Botswana passes on $1.26bn De Beers rights

[miningmx.com] — ANGLO AMERICAN announced on Tuesday it had lifted its stake in De Beers from 40% to 85% after the Botswana government passed on its pre-emptive rights worth $1.26bn – a development that was widely expected by the market.

The way is now clear for Anglo American to conclude its $5.1bn takeover of the Oppenheimer stake in De Beers, possibly in September, or earlier. The outcome was hailed by Cynthia Carroll, Anglo American CEO, who said the group looked forward to strengthening its relationship with the Botswana government.

In terms of a previous agreement, the Botswana government has the right to take up its pro-rata share of the Oppenheimer stake, which would lift its shares in De Beers to 25% from the current 15%. This would have left Anglo with a 75% stake in De Beers, and cost the Botswana government $1.26bn.

“The Botswana government already has control of its stake in Debswana so it may not make sense to follow its rights,’ Miningmx quoted Des Kilalea, an analyst for RBC Capital Markets, as having said.

Said Botswana’s mines, energy and water resources minister, Ponatshego Kedikilwe: “We look forward to building on the excellent relationship we have with Anglo American, both through our ownership of De Beers and through the Debswana joint venture, and to sharing in De Beers’ highly attractive long term prospects.”

US MARKETS

One of De Beers’ long-term prospects is new business that may open in the US, although the last time it was able to trade unrestricted in the US was in 1948.

This August, De Beers executives, who for years were banned from entering the US even if with a ticket for Disneyland, will be setting about plans to roll out a new US business strategy. Given that the US currently comprises 40% of all diamond sales, this is no small beer, as it were.

De Beers racked up $296m in settlement funds since 2006 all of which became unconditional in May. These were claims by rough diamond polishers, jewellers and even consumers dating from about 1994, instituted through class action suits, which claimed De Beers had manipulated the market and therefore forced them to pay exorbitant or above market prices for diamonds.

What’s odd about these settlements was they were US in origin. De Beers argued at the time it hadn’t done business in the US, but the legal finding was that $272.5m of the $296m related to indirect purchases of diamonds. De Beers also paid $73m in attorneys costs and fees, adding insult to injury.

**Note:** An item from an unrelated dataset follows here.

+ SiCl₄ → [Zr with 3 Cl] + SiFCl₃.", "r²SCAN+rVV10": 0.05, "HSE06-D3(BJ)": 0.05, "rev-vdW-DF2": 0.11, "RPBE": 0.33, "ωB97M-V": 0.07}, {"member": "4", "note": "[Zr with 3 Cl] + SiCl₄ → [Zr with 4 Cl] + SiFCl₃. By a learned potential, the surface with 4 Cl on its Zr atom and 4 F fewer is metastable by about 0.6 eV.", "r²SCAN+rVV10": 0.26, "HSE06-D3(BJ)": 0.24, "rev-vdW-DF2": 0.28, "RPBE": 0.45, "ωB97M-V": 0.3}], "agreement": {"margin": 0.03, "all methods but RPBE": {"on_each_member's_sign": {"agree": 4, "disagree": 0}, "on_each_pair's_order": {"agree": 6, "disagree": 0}}, "all methods": {"on_each_member's_sign": {"agree": 3, "disagree": 1}, "on_each_pair's_order": {"agree": 6, "disagree": 0}}, "HSE06-D3(BJ) against r²SCAN+rVV10": {"on_each_member's_sign": {"agree": 4, "disagree": 0}, "on_each_pair's_order": {"agree": 6, "disagree": 0}, "mean_difference": 0.0075, "mean_absolute_difference_as_percent_of_the_mean_size": 8.8, "mean_absolute_difference_in_changes_between_members_as_percent_of_their_mean_size": 8.9}, "rev-vdW-DF2 against r²SCAN+rVV10": {"on_each_member's_sign": {"agree": 4, "disagree": 0}, "on_each_pair's_order": {"agree": 6, "disagree": 0}, "mean_difference": 0.065, "mean_absolute_difference_as_percent_of_the_mean_size": 32.5, "mean_absolute_difference_in_changes_between_members_as_percent_of_their_mean_size": 13.7}, "ωB97M-V against r²SCAN+rVV10": {"on_each_member's_sign": {"agree": 4, "disagree": 0}, "on_each_pair's_order": {"agree": 6, "disagree": 0}, "mean_difference": 0.025, "mean_absolute_difference_as_percent_of_the_mean_size": 12.5, "mean_absolute_difference_in_changes_between_members_as_percent_of_their_mean_size": 7.4}, "RPBE against r²SCAN+rVV10": {"on_each_member's_sign": {"agree": 3, "disagree": 1}, "on_each_pair's_order": {"agree": 6, "disagree": 0}, "mean_difference": 0.258, "mean_absolute_difference_as_percent_of_the_mean_size": 128.8, "mean_absolute_difference_in_changes_between_members_as_percent_of_their_mean_size": 28.9}}}, {"quantity": "the energy of the whole removal from this site by that reagent, in eV", "methods_and_checks": ["A model of a step in thermal atomic layer etching. Materials and reagents are varied systematically, so this pair needn't be a known or workable etch. Each value is the energy of its equation's right side less the left, so a large positive one is a very unfavourable step. What isn't in square brackets is a gas. Each gas is the one written molecule, though some would condense or form dimers, as those of Al and Ga do strongly. Plane-wave PAW DFT, with no zero-point terms. Learned potentials proposed the structures, r²SCAN+rVV10 converged them, and any other method is a single point on those. RPBE has no dispersion term, so can put a state that dispersion binds, as it does a large adsorbed molecule, far too high. This sort missed our check against the temperatures at which chlorosilanes and TiCl₄ begin to etch fluoride powders, which tests only an order. Over 17 cases, the energy of an atom's whole removal from one flat face in r²SCAN+rVV10 put 28 of 38 like pairs (74%) in the measured order, where the mark was 75% and chance gives 50%. Those cases rest on seven slabs, and no other ligand or sort of surface was tested. With two or more ligands on the atom, one search alone can miss a far lower form. On matching slabs of Hf and Zr compounds, its summed uptakes agreed within about 0.2 eV for one ligand, but with more they differed by 0.6 to 1.5 eV in 10 of 38 pairs. With a deeper search on both, 10 of 64 pairs still differed by 0.5 to 3.0 eV."], "members": [{"member": "1", "note": "[surface] + SiCl₄ → [vacancy] + ZrF₃Cl + SiFCl₃.", "r²SCAN+rVV10": 3.1, "HSE06-D3(BJ)": 2.81, "rev-vdW-DF2": 2.31, "RPBE": 0.42, "ωB97M-V": 3.18}, {"member": "2", "note": "[surface] + 2 SiCl₄ → [vacancy] + ZrF₂Cl₂ + 2 SiFCl₃.", "r²SCAN+rVV10": 2.76, "HSE06-D3(BJ)": 2.52, "rev-vdW-DF2": 2.06, "RPBE": 0.2, "ωB97M-V": 2.88}, {"member": "3", "note": "[surface] + 3 SiCl₄ → [vacancy] + ZrFCl₃ + 3 SiFCl₃.", "r²SCAN+rVV10": 2.41, "HSE06-D3(BJ)": 2.23, "rev-vdW-DF2": 1.8, "RPBE": -0.01, "ωB97M-V": 2.58}, {"member": "4", "note": "[surface] + 4 SiCl₄ → [vacancy] + ZrCl₄ + 4 SiFCl₃.", "r²SCAN+rVV10": 2.06, "HSE06-D3(BJ)": 1.92, "rev-vdW-DF2": 1.53, "RPBE": -0.23, "ωB97M-V": 2.28}], "agreement": {"margin": 0.03, "all methods but RPBE": {"on_each_member's_sign": {"agree": 4, "disagree": 0}, "on_each_pair's_order": {"agree": 6, "disagree": 0}}, "all methods": {"on_each_member's_sign": {"agree": 2, "disagree": 1, "too_close_to_tell": 1}, "on_each_pair's_order": {"agree": 6, "disagree": 0}}, "HSE06-D3(BJ) against r²SCAN+rVV10": {"on_each_member's_sign": {"agree": 4, "disagree": 0}, "on_each_pair's_order": {"agree": 6, "disagree": 0}, "mean_difference": -0.213, "mean_absolute_difference_as_percent_of_the_mean_size": 8.2, "mean_absolute_difference_in_changes_between_members_as_percent_of_their_mean_size": 14.7}, "rev-vdW-DF2 against r²SCAN+rVV10": {"on_each_member's_sign": {"agree": 4, "disagree": 0}, "on_each_pair's_order": {"agree": 6, "disagree": 0}, "mean_difference": -0.657, "mean_absolute_difference_as_percent_of_the_mean_size": 25.5, "mean_absolute_difference_in_changes_between_members_as_percent_of_their_mean_size": 25.1}, "ωB97M-V against r²SCAN+rVV10": {"on_each_member's_sign": {"agree": 4, "disagree": 0}, "on_each_pair's_order": {"agree": 6, "disagree": 0}, "mean_difference": 0.147, "mean_absolute_difference_as_percent_of_the_mean_size": 5.7, "mean_absolute_difference_in_changes_between_members_as_percent_of_their_mean_size": 13.5}, "RPBE against r²SCAN+rVV10": {"on_each_member's_sign": {"agree": 2, "disagree": 1, "too_close_to_tell": 1}, "on_each_pair's_order": {"agree": 6, "disagree": 0}, "mean_difference": -2.49, "mean_absolute_difference_as_percent_of_the_mean_size": 96.3, "mean_absolute_difference_in_changes_between_members_as_percent_of_their_mean_size": 37.8}}}]}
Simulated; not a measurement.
{"formula": "HfZrO4", "space_group": "P-1", "property": "a dopant's or impurity's charge states, levels and formation energy", "of": {"defect": "Ge on Zr's site"}, "series": ["Guests on Zr's site in HfZrO4 (P-1)", "Ge on Zr's site in different crystals"], "results": {"r²SCAN": {"method": {"name": "r²SCAN supercell at one k-point, searched from several starting structures in PBEsol, corrected for its size, and set against HSE06's band edges, with the energies of the states that are stable or nearly so from a larger supercell of 144 atoms", "program": "VASP 6.6.1 for the supercells and the alignment of the band edges, and our DFT code for the host's permittivities, gap in HSE06 and competing phases, with our own scripts for the search, the relaxations and the size correction", "known_error": "As it's run here, against 16 measured levels of s and p elements on a site (12 in Si or Ge), this method was 0.09 eV off on average, or 7% of the gap (34% at worst), where guessing mid-gap is 31% off. That passed our mark. It gave no value for 2 more. The tests of the method as it's run here weren't blind: the calculation, and our rules for which values count, were refined after results on those cases had been seen, though nothing was fitted to them. Localised holes have come out as much as 0.8 eV too deep, which for Zn in Ga₂O₃ was 108% of the measured depth. Formation energies were checked only for 8 interstitial 3d metals in Si, and were 0.43 eV (16%) from measured ones on average, and mostly too low.", "formation_energies": "They are VASP's, all lowered by 0.06 eV, which is our DFT code's difference from it on single points at a charge of 0, each with its own elements. That is because VASP's PAW files here are lighter. At a charge of −2 the shifted energy still lies about 0.13 eV below our DFT code's."}, "values": {"host_band_gap_in_HSE06_eV": 5.38, "stable_charges": [2, 1, 0, -2], "transition_levels": [{"charges": "+2/+1", "rests_on": "the carrier's orbital in the distorted cell without it, which avoids self-interaction", "above_valence_band_eV": 0.72, "below_conduction_band_eV": 4.66}, {"charges": "+1/0", "rests_on": "the carrier's orbital in the distorted cell without it, which avoids self-interaction", "above_valence_band_eV": 0.8, "below_conduction_band_eV": 4.58, "kind": "hole localised at the defect"}, {"charges": "0/-2", "above_valence_band_eV": 3.69, "below_conduction_band_eV": 1.68}], "formation_energy_with_fermi_level_at_valence_band_top_eV": {"+2": -0.07, "+1": 0.65, "0": 1.45, "-1": 5.32, "-2": 8.84}, "formation_energy_with_fermi_level_in_mid_gap_eV": 1.45, "growth_for_these_energies": {"favours_the_defect": "most", "chemical_potentials_from_elements_at_0_K_eV": {"Ge": -3.38, "Zr": -9.04}, "in_equilibrium_with": ["solid ZrGeO₄ from the Materials Project", "solid ZrO₂ from the Materials Project"]}, "unpaired_electrons": {"+2": 0, "+1": 1, "0": 0, "-2": 0}, "capture_of_a_carrier": {"charge_before": -2, "captures": "hole", "zero_phonon_line_eV": 3.52, "relaxation_energy_eV": 1.08, "mean_phonon_energy_meV": 65, "huang_rhys_factor": 16.7, "classical_barrier_to_nonradiative_capture_eV": 1.38, "emission_peak_if_radiative_eV": 2.44, "emission_width_at_300_K_eV": 0.68}}, "bader_charges": {"method": "Bader's partition of r²SCAN's density in our DFT code, on VASP's structures and spins, in units of e. They are usually much smaller than formal charges.", "by_the_cell's_charge": {"+2": {"guest": 2.53, "atom_that_it_replaces": 2.69, "nearest_neighbours": [{"element": "O", "count": 6, "mean_charge": -1.23, "in_the_perfect_crystal": -1.35}]}, "0": {"guest": 2.48, "atom_that_it_replaces": 2.69, "nearest_neighbours": [{"element": "O", "count": 6, "mean_charge": -1.33, "in_the_perfect_crystal": -1.35}]}, "−2": {"guest": 1.41, "atom_that_it_replaces": 2.69, "nearest_neighbours": [{"element": "O", "count": 3, "mean_charge": -1.33, "in_the_perfect_crystal": -1.33}]}}}, "second_code": {"method": "Our DFT code repeated the stable states in r²SCAN as single points on VASP's structures and spins, with its own PAW files and its own energies of the elements. It then searched each for a lower electronic state, with the spin free and the atoms held. The structures, the band edges, any change in a larger supercell and any hydrogen-like estimate are taken from the first calculation, so those aren't checked. For a localised carrier only the closed shell at its structure was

The funds have been held in an escrow account and will now be paid out as set down by a court schedule. “The settlement is part of De Beers’ clear strategy of being legally compliant in all the jurisdictions in which it operates,’ the company said in its interim results announcement two weeks ago.

A De Beers’ spokesperson in London remained equally tight-lipped about the group’s plans when asked follow-up questions by Miningmx. However, one analyst thinks De Beers could push with more vigour its retail footprint than achieved by its joint venture with French luxury goods company LVMH Moet Henessy Louis Vuitton, or its Fifth Avenue store in New York.

Its willingness to operate legally globally might also stand it in good stead in other regions such as in the European Union itself.

Although not tested in court, De Beers is thought to be a dominant diamond producer and therefore cannot bid for control of operating mines. The EU’s opposition to such transactions means the group has to develop mines itself, or focus on brownfields expansions such as as Jwaneng in Botswana or the South African Venetia mine. Perhaps having achieved operating status in the US might potentially help strengthen De Beers’ case as it would have demonstrated its global good corporate citizenship.